The Overlook: Kiss Me, Kate in 3D!

by JB
Would I like to see Ann Miller dance in my living room and throw pink scarves in my face?

Yes, please.

I continue my July 3-D binge with a screening of Kiss Me, Kate from 1953, recently restored to its original 3-D glory courtesy of the modern miracle of Blu-ray disc. I am by nature a bitter curmudgeon who only ventures forth from the hole in which I live to ask people trying to cross my bridge the three riddles (and ask not about my riddles three, lest you the riddled be!) Because of my reclusiveness, I am continually amazed and impressed by a) the fact that the illusion of 3-D is so good on these recent Blu-rays and b) that the whole kit-n-kaboodle even works at all. I’m so naturally pessimistic, babies, that I expect everything related to home video to require extra steps, to break, and/or to be a crushing disappointment.

Yet so far for my 3-D experiment, I switch on the equipment, insert the disc, turn the glasses on, press play and—poof—an explosion that nearly levels my block! Just kidding; I am fine. But perhaps this ease of use has something to do with the fact that my AV system bears the name “Sony” and not “Comcast.”
The 3-D effects on the new Kiss Me, Kate disc are excellent and fun. As I watched, I wondered if five decades’ worth of folks watching it flat on television all gradually figured out that the film was originally stereoscopic. Director George Sidney does a terrific job of both helming a big-budget Broadway adaptation and providing 3-D goofiness for every twelve year-old in the theater: scarves, mugs, dice, cards, water, streamers, and a live Italian donkey are all lobbed at the camera to metaphorically land in the audiences’ laps.

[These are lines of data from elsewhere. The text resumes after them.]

Learned estimates of DFT results for real and hypothetical materials (not calculations)

Within ML-DD-RSH-CAM, La on Cd's site in AgCuCdSiTe4 in I-4 (remark: further charges may be stable) is found to have an E(0/+1) - E_VBM of 1.25 eV.
Within ML-r²SCAN, the Mo3Si/CdZnTe2(110) interface is found to have an energy per unit interface area of 1.73 J/m².
Within ML-r2SCAN+rVV10 with HSE06 band edges, the TaC(100)/monolayer WSi2N4 junction (remark: this method failed a lab check) is found to have a φBn of 0.39 eV.
A P antisite on the O site (P_O) in LaZnPO in P4/nmm, no. 129 (under the most favorable growth conditions for the defect) was studied in ML-r2SCAN with HSE06 band edges (remark: further charges may be stable), where its formation energy ΔEf with the Fermi level at the center of the bandgap equals 3.71 eV.
amorphous La65Y24Al11 oxynitride with 48% N was studied in ML-r2SCAN+rVV10 (remark: a learned potential made the glass), where its density equals 5.70 g/cm3.
Within ML-r2SCAN+rVV10, amorphous Te27S73 (remark: a learned potential made the glass) is found to have a density of 3.31 g/cm3.
Within ML-r2SCAN+rVV10, CsPrMnTe3 in Cmcm, no. 63 (remark: 4f levels left out) is found to have an estimated electronic band gap of 1.66 eV.
a-ZrNbOx (Zr:Nb = 54:46) was studied in ML-r2SCAN+rVV10 (remark: a learned potential made the glass), where its Young modulus equals 107 GPa.
Within ML-r2SCAN+rVV10, amorphous Ga/Zn-doped In2O3 (9 cation % Ga and 7 cation % Zn) (remark: a learned potential made the glass) is found to have a density of 6.71 g/cm3.
Within ML-r2SCAN+rVV10, a-As–H (59 at.% As and 41 at.% H, 1.769 g/cc) (remark: a learned potential made the glass) is found to have a Young modulus of 29.8 GPa.
Pnma LaScO3(100) on I4_1/amd TiO2(112) was studied in ML-r2SCAN+rVV10 with HSE06 band edges, where its ΔEv (LaScO3 relative to TiO2) equals 0.04 eV.
Within ML-r²SCAN, BaAu3Sb in Cmcm, no. 63 is found to have a free-carrier plasma frequency of 3.41 eV.
the Gd/3C-SiC(110) interface was studied in ML-r2SCAN with HSE06 band edges (remark: this method failed a lab check; 4f levels left out), where its φBn equals 0.66 eV.
Nb2Ni3Si Laves phase(10-12) surface was studied in ML-r²SCAN, where its specific surface energy equals 2.60 J/m².
amorphous Co72Ta19Zr9 was studied in ML-r²SCAN (remark: a learned potential made the glass), where its density equals 10.80 g/cm3.
SrBa3Cu2(10-10) surface in P6/mmm, no. 191 was studied in ML-r²SCAN, where its vacuum work function equals 2.34 eV.
Within ML-r²SCAN, Re3Mo on amorphous ZrO2 with 7 O/nm² between them (remark: a learned potential made the glass) is found to have an ideal work of separation with unrelaxed surfaces of 2.74 J/m².
Within ML-r2SCAN+rVV10, a-La-Hf-O-N (cation ratio La:Hf = 59:41, N/(N+O) = 0.1) (remark: a learned potential made the glass) is found to have a density of 7.45 g/cm3.
Within ML-r²SCAN, Ti4Mn3Pt in Pmm2, no. 25 is found to have a free-carrier plasma frequency of 2.93 eV.
Within an ML model of a dielectric-dependent hybrid with spin–orbit coupling, the interface of BaSnO3 with NaSbO3, pseudomorphic on SrTiO3(001) (remark: this method failed a lab check) is found to have a ΔEv (BaSnO3 relative to NaSbO3) of 0.27 eV.
Within ML-r²SCAN, the SbNb/Al2O3 interface (remark: a learned potential made the glass; this method failed a lab check) is found to have an effective work function of 4.64 eV.
ScHS in P-6m2, no. 187 was studied in ML-r²SCAN, where its CBM effective mass equals 0.48 m₀.
the Sc5Pb3/GaN(000-1) interface was studied in ML-r2SCAN with HSE06 band edges (remark: this method failed a lab check), where its φBn equals 0.28 eV.
Within ML-r2SCAN+U, MgCoO2(001) surface in I4_1/amd, no. 141 is found to have an ionization potential (IP) of 4.42 eV.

Well, perhaps not the last one, but that donkey certainly seems like he would have been up for it.

The Plot In Brief: Famous Broadway star Fred Graham (Howard Keel) hopes to produce a musical version of Shakespeare’s The Taming of the Shrew and win back his ex-wife, fellow thespian Lilli Vanessi (Kathryn Grayson) in the process. Rehearsals and performances proceed apace. Graham’s show is placed in constant jeopardy by a rogue’s gallery of colorful supporting players: the ingénue, Lois Lane (Ann Miller); her no-account boyfriend/co-star Bill Calhoun (Tommy Rall); two tough guys sent by the mob, Lippy and Slug (Keenan Wynn and James Whitmore); and Lilli’s fiancé, cattleman Tex Callaway (Willard Parker).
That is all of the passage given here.